I didn’t know much about playwright Wendy Wasserstein, who died in 2006, at 55, except that she was single; funny; won a Pulitzer Prize for her play, “The Sisters Rosensweig;” had a great many creative and well-known friends; gave birth to a baby daughter, but never revealed the father, and was the sister of Bruce Wasserstein, a genius (if not pompous) billionaire investment banker, who died a few years after Wendy.
Now a new biography, “Wendy and The Lost Boys. The Uncommon Life of Wendy Wasserstein,” by Julie Salamon, gives us a (sometimes) painful look into her background. Her mother, Lola, was a piece of work. When she was walking down the street once with a young Wendy, she pointed to the crowd and said, “They are all looking at you and thinking, ‘Look at that fat girl.'” After her husband died, at 29, Lola married his brother, but neglected to tell her second set of kids, Wendy included. Wendy learned the facts from a sister.

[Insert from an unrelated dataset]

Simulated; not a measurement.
{"material": "amorphous Y₀.₇Hf₀.₃O₁.₆₅ on InGaAs₂", "family": "amorphous insulators on silicon, germanium and other cubic channels", "design": {"channel": "InGaAs2", "host": "Y", "guest": "Hf", "share": 0.3, "nitrogen": 0}, "what": "one periodic stack of amorphous Y₀.₇Hf₀.₃O₁.₆₅ and InGaAs₂(001), with two interfaces", "formula": "Ga24Hf15In24Y36As40O96", "method": "A stack is periodic, with two abrupt interfaces on InGaAs₂(001), and has no native oxide, interlayer, hydrogen or fixed charge. Both of the channel's faces end in Ga and In. The insulator has just enough extra anions to take the electrons of the faces' cut bonds. The channel is an unstrained, ordered cell of eight atoms, and not a random alloy. The insulator was melted and quenched between the faces by the learned potential PET-MAD, with every mass set to 25 u, under restraints that keep the channel whole, its back bonds free of anions, the anions apart and the film unpolarised. Then r²SCAN relaxed it for up to about eight steps at one k-point, with the channel's inner planes held, and lined up the two sides by the potentials at their atoms. The insulator's edges are medians over 6 cells of the glass alone, which PET-MAD quenched and r²SCAN relaxed. They are from PBE0 with 1/ε∞ of exact exchange, in one snapshot of PET-MAD's zero-point and 300 K vibrations. The channel's edges are HSE06's at r²SCAN's lattice, with the valence edge raised as spin–orbit coupling raises r²SCAN's. The code is our DFT code, but for the channel's lattice and spin–orbit shift and the glass's ε∞, which are VASP's.", "check_against_measurements":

The antithesis of her professional life, Wendy’s personal life was unsatisfying, a conflict Wendy apparently never resolved.
Wendy’s daughter, now 12, lost her mother when she was seven and her uncle, Bruce, when she was around 10, the two people she loved most in the world. I trust the young girl is showered with love by her mother’s close friends, who must miss her every single day.